▶ **What is required**
According to the review of the pilot of Breaking In below, what costume is the character Cash wearing when he is introduced?

▶ **Text segment**
+++
I won’t rehash the entire plot since there are any number of reviews out there. Basically, a smart but understated guy named Cameron (Brett Harrison of Reaper and The Loop) is not so much recruited by as coerced into working for a security company. The gang at the company, led by Christian Slater as Oz, pull off creative and highly challenging heists for a living.
Star Wars references seem to pop up in everything these days. How I Met Your Mother and Bones incorporate them really well, making you believe the characters think of Star Wars as part of their lives. (Marshall will cut a Thanksgiving turkey with a light saber one day.) In Breaking In, the character Cash (Alphonso McAuley) is introduced wearing a Han Solo costume. His first joke wraps up a nerd joke with a race joke–about how black guys don’t always have to play Lando. It would have been funnier if he just went around dressed as Han Solo with no explanation, leaving it for the audience to notice. (Does it matter what race he is? Meg played a freaking worm in Family Guy’s Star Wars universe.)
That bit is quickly followed by one in which Cash references Avatar then asserts that he speaks Klingon. We get it-you’re a geek!
As the New York Times points out, Christian Slater’s leering coercion of Bret Harrison looks an awful lot like the goings-on on Harrison’s previous geek-friendly show Reaper. Another more subtle geek reference, and one of the episode’s bright spots, was the appearance of the nearly-unrecognizable Michael Rosenbaum (Smallville’s Lex Luthor) as Dutch. He is hilariously doofy in his trailer trash-duds and monster-sized truck. When this show crashes and burns, he could have a future on Raising Hope.
It’s not that this pilot wasn’t entertaining or have it’s funny moments. It just seems like it’s trying way too hard to tell us what it is and what it is not, without allowing us to figure it out over a few episodes. It wants geeks to know they’re the intended audience, but it doesn’t know how to talk to them.
I feel pandered to. Raise your hand if you feel pandered to.
- In: 1990s | 2000s | About Pilots
- 2 Comments
A pilot episode has a lot to accomplish. It has to introduce a time, a place, characters, and relationships, as well as the tone and style of the show. Every once in a while, a pilot really nails a character introduction. In a moment, an audience meets a character and just knows that character. It might be shocking, it might be funny, but it’s memorable. I am sure there are many, many examples of which I am not even aware, but here are my favorites, in no particular order. If you have other suggestions, I would love to hear them!
+++
▶ **Given data**
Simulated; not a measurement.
{"formula": "LaAu2", "space_group": "I4_1/amd", "property": "optical response and colour of a metal", "method": {"name": "r²SCAN", "program": "dft", "known_error": "In our tests on 21 metals, its reflectance near 633 nm missed the measured one by 4 percentage points in the median, but by 19 to 28 in copper, TiN and AuAl₂, and in an earlier test by 38 in VN."}, "notes": ["The spectrum is that of independent particles, without local fields or spin–orbit coupling. The free electrons' damping isn't calculated, but taken as 0.1 eV. The transitions between bands are smeared by 0.1 eV, and their lifetimes, which would smooth peaks and dips, are left out.", "A reflectance is a flat surface's at normal incidence, and the colour is that of its mirror reflection in daylight. They and ε are means over polarisations. The film is free-standing and has that mean ε, and the sunlight is AM1.5G. The sphere is far smaller than the wavelength, and a value for a range is a mean over photon energy. The dip is the lowest clear local minimum from 390 to 750 nm, and its place is only rough.", "r²SCAN puts the filled d bands of Au too high, so any transitions from them begin too low, in a true metal by some tenths of an eV. r²SCAN misplaces the f levels of La, so the transitions from or to them are unreliable.", "The lowest plasmon is taken as the first energy at which ε₁ rises through zero with an ε₂ under 2, or under 5 if that zero is sharp. The strongest peak of energy loss can lie far higher. Over 8 eV ε₁ often grazes zero, so the plasmon can be many eV wide, and another zero could have counted. Its energy hasn't been tested against measurement."], "caution": "The crystal's structure or ground state is in some doubt; see the notes after the results.", "structure": {"origin_choice": 2, "cell": {"a": 4.092, "c": 18.116}, "sites": [["La", "4a", 0, 0.75, 0.125], ["Au", "8e", 0, 0.25, 0.2992]], "relaxed_in": "r²SCAN", "starting_structure": "a calculated one from the Alexandria database"}, "values": {"unscreened_plasma_energy_of_free_electrons_eV": 3.79, "least_unscreened_plasma_energy_over_polarisations_eV": 3.43, "polarisation_of_plasmon_and_onset": "across c", "lowest_plasmon_eV": 11.08, "interband_onset_eV": null, "reflectance_percent": {"450 nm": 45, "550 nm": 51, "633 nm": 52, "650 nm": 51}, "permittivity_at_633_nm": {"ε1": -2.7, "ε2": 14}, "dip_in_reflectance": {"wavelength_nm": 690, "reflectance_percent": 48}, "interband_ε2": {"0.5 eV": 87, "0.75 eV": 43, "1 eV": 30, "1.25 eV": 20, "1.5 eV": 14, "2 eV": 13, "3 eV": 5.3, "5 eV": 8.7}, "plasmonic_quality_−ε1/ε2_at_633_nm": 0.2, "colour_CIELAB": {"L*": 76, "a*": -2, "b*": 6, "C*": 7}, "sunlight_absorbed_by_an_opaque_piece_percent": 42, "daylight_through_a_10_nm_film_percent": 35, "width_of_hyperbolic_range_eV": 0.0, "absorption_of_a_small_sphere_in_water_um2_per_um3": {"400 to 700 nm": 27, "700 to 1350 nm": 7.8}, "mean_interband_ε2_from_800_to_2500_nm": 33}, "ground_state": {"method": "r²SCAN", "program": "dft", "energy_above_hull_meV_per_atom": 43, "magnetic_order": "none"}, "notes_on_the_results": {"notes": ["The free electrons' plasma energy is 3.79 eV (4.0 across c and 3.4 along c). The plasmon is given for light polarised across c, where the crystal conducts best. That polarisation's ε₁ first rises through zero at 1.80 eV, but with an ε₂ of 12 that is too damped to count as a plasmon. The lowest zero that is sharp, or has little loss, is the plasmon at 11.08 eV. By axis, the lowest plasmons are: none under 8 eV (a zero at 1.80 eV is too damped) across c and 2.92 eV (a zero at 0.35 eV is too damped) along c.", "Up to 8 eV, the mean ε₂ of the transitions between bands has a local peak of 11 at 4.4 eV. For light polarised across c, the ε₂ of the transitions between bands is already over 1 at 0.3 eV, the lowest energy that is looked at, so no onset is given. A clear window, in which it stays under 1 just above the plasmon, is looked for only where the plasmon lies under 5 eV.", "At 633 nm, by axis, ε is −0.37 + 13i across c and −7.3 + 14i along c. Depending on the polarisation, it reflects 48% across c and 61% along c, a contrast of 13 points.", "Between 0.5 and 5 eV, a small sphere of it in water absorbs with its most prominent peak at 2.96 eV, where its cross-section for each volume is 42 μm² per μm³ and ε is −1.8 + 6.7i for the polarisation that absorbs most. By 5 eV that cross-section has risen further, to 55. The sphere's plasmon needs ε₁ near −3.5 and a small ε₂.", "From 4.43 eV to 5.00 eV, ε₁ is negative for one polarisation and positive for another, and that is the widest of several such stretches. But to count as hyperbolic it has to be larger in size than ε₂ in both, and no such range is 0.05 eV wide. Within that stretch it comes nearest at 4.63 eV, where ε is 3.6 + 9.6i across c and −3.7 + 10i along c.", "The remaining notes are on the crystal's structure and ground state.", "The crystal lies 43 meV per atom above another structure of this formula, one built by analogy with a form of LaCu₂, in space group P6/mmm.", "Another structure of this formula, one from the Materials Project in space group Imma, lies 41 meV per atom below the crystal."]}, "run_times": {"this_property": ["r²SCAN single point with independent-particle optics (6 atoms, 512 k-points, 118 bands, k·p interpolation between the k-points): 2.0 min on 4 vCPUs (Intel Xeon)."]}}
+++
▶ **Exercise solution**
A Han Solo costume.